Book Review- Abraham: A Journey to the Heart of Three Faiths by Bruce Feiler




As a Christian I am interested in the phenomenon of Abraham as the progenitor of three of the main religions on earth. Of particular interest was the portrayal of this character through the lenses of the two other belief systems that I am not so familiar with. In an easy to read format this is at once a book for the curious without the need for serious scholarship,and will therefore be appealing to a wide readership. Coupled with this is the current apetite throughout the world to understand better the problems of the middle-east and also the clarion-call for religious tolerance and reconciliation. All of this may be found in this book which will therefore guarantee its success as a money spinner.

What I find disturbing is the tendency of the writer not so much to find the truth of Abraham, but how to reconcile the different faiths. There is the overarching but unwritten goal to find the common ground by which these three religions may be reconciled. It reminds me of the saying "peace at any price is too high a price" It seems to me to beg the question "is the reconciling of differences really worth the sacrifice of truth?"

It seems never to enter the writers mind that actually one of the faiths representation of Abraham might actally be true as an historical fact and therefore is a sound basis for faith.

The book never seriously offers Abraham as the embodiment of a life lived by the truth, and that to agree with a fabrication in the name of tolerance is actually to undermine the basis for living in harmony.

Abraham as understood through the various "manipulations" of each of the different faiths theologians over a long period seems as far as I am aware to be represented fairly and without bias by Feiler, but to say that Feiler doesn't have any presuppositions or is indeed a neutral seeker of truth is a far different thing. In the end I have to say that what is tacitly ignored in this book is the fact that truth by its very nature is exclusive, but that is not a popular thought in todays pluralistic and relativistic culture. Not to explore the possibility that actually one of those views of Abraham is true and the other two false is a serious flaw in his work, but completely understandable, given todays religious climate.
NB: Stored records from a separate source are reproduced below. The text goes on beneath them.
Computed values

(-111)-oriented monoclinic ZrO2 after surface hydroxylation (4.5 × 10¹⁴ OH/cm² in bridging sites), surface Zr atom (bonded to 6 O, and to Cl of the adsorbate; 1.6 Å below the adsorbate-free surface's top heavy atom; one of 2 alike) beside the adsorbed product of the step O-H* + SiCl4 → O-SiCl3* + HCl, at a coverage of 0.75/nm²
functional: r²SCAN ΔSCF on r²SCAN+rVV10 geometries
remark: its lab check passed, but had no case like this; the product may have lower forms; less sure for a transition metal in a compound
Zr 3d5/2 relative binding energy (substrate line set to zero): -0.01 eV
Zr 3d5/2 core-level shift excluding final-state screening, relative to the same line of the substrate: -0.07 eV
Zr 3d5/2 final-state shift vs. the substrate line: 0.06 eV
the potassium chromium selenide K₂CrSe₂ (space group Immm, #71) was studied in r²SCAN, where its V/N equals 28.2 Å^3/atom.

the barium thorium zirconium oxide Ba₂ThZrO₆ (space group Fm3̄m, #225) was studied in HSE, where its V/N equals 16.7 Å^3/atom.

Within r²SCAN, Cs3RbSi4 (space group Cc) (no spin) is found to have a V/N of 38.8 Å^3/atom.

the cesium potassium copper chloride CsK₂Cu₂Cl₇ (space group Cmcm, #63) was studied in r²SCAN+rVV10, where its V/N equals 25.2 Å^3/atom.

Ho5O5Br3Cl2 (space group P4/nmm) was studied in r²SCAN+rVV10, where its V/N equals 18.4 Å^3/atom.

CsMoI4 (space group C2/m) was studied in r²SCAN+rVV10, where its V/N equals 42.7 Å^3/atom.

Within GGA-PBE, CaMgAg intermetallic (space group Pnma, #62) is found to have a V/N of 25.3 Å^3/atom.

LiMnSi₂O₆ (space group Cmce, #64) was studied in r²SCAN+U, where its V/N equals 11.0 Å^3/atom.

Within r²SCAN+rVV10, ordered CaBr₀.₅Cl₁.₅ (space group I2₁2₁2₁, #24) is found to have a V/N of 26.2 Å^3/atom.

When AlF3 (R-3c) is measured, the volume is 10.92 Å³/atom (diffraction). Within r²SCAN, alpha-AlF₃ (space group R3̄c, #167) is found to have a V/N of 10.7 Å^3/atom.

In the lab, K3SbS4 (Cmc21) shows a volume of 29.12 Å³/atom (diffraction). Within r²SCAN, K3SbS4 (space group I-43m) is found to have a V/N of 29.1 Å^3/atom.

Within GGA-PBE, Zr₂SBr₂ (space group R3̄m, #166) is found to have a V/N of 25.9 Å^3/atom.

Mg(BF₄)I (space group P4₂/ncm, #138) was studied in GGA-PBEsol, where its V/N equals 17.3 Å^3/atom.

the lanthanum manganese bismuth oxide LaMn₂BiO (space group Cmcm, #63) was studied in r²SCAN+rVV10, where its V/N equals 20.7 Å^3/atom.

Ba₂NF (space group R3̄m, #166) was studied in r²SCAN, where its V/N equals 22.9 Å^3/atom.

Within r²SCAN, the rubidium silver copper oxide Rb₃Ag₂Cu₂O₈ (space group P1̄, #2) is found to have a V/N of 17.4 Å^3/atom.

In the lab, ZnV2O6 (C2) shows a volume of 11.07 Å³/atom (diffraction). brannerite-type ZnV₂O₆ (space group C2/m, #12) was studied in r²SCAN, where its V/N equals 11.1 Å^3/atom.

the strontium lanthanum cobalt nitride Sr₃La₆Co₂N₉ (space group I4/mmm, #139) was studied in GGA-PBE, where its V/N equals 18.4 Å^3/atom.

Within r²SCAN, LaPt₂Al₃ intermetallic (space group C2/m, #12) is found to have a V/N of 18.9 Å^3/atom.

When KCuO2 (Cmcm) is measured, the volume is 17.39 Å³/atom (diffraction). the potassium copper oxide KCuO₂ (space group Pmmm, #47) was studied in r²SCAN+rVV10, where its V/N equals 13.7 Å^3/atom.

the lanthanum hafnium oxide La₂HfO₅ (space group Cmcm, #63) was studied in GGA-PBE, where its V/N equals 14.9 Å^3/atom.

LiGd₂AsO₆ (space group P2₁/c, #14) was studied in GGA-PBE, where its V/N equals 11.4 Å^3/atom.

TaCoSb (space group F-43m) was studied in GGA-PBE, where its V/N equals 17.7 Å^3/atom.

SrHfP2 (space group R-3m) was studied in r²SCAN+rVV10, where its V/N equals 22.5 Å^3/atom.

All in all well worth the read but disapointing in seeing the pervasiveness of the modern maxims in yet another author, move over Dan Brown :

a) God is a construct of theologians.

b)There is no such thing as absolute truth.

C)Tolerance is more important than truth.

d)To defer to tolerance is a guarantee of neutrality.

e)To be intolerant of misbeliefs is to be bigoted.

f)History is dependent on the flavour of todays revisionists.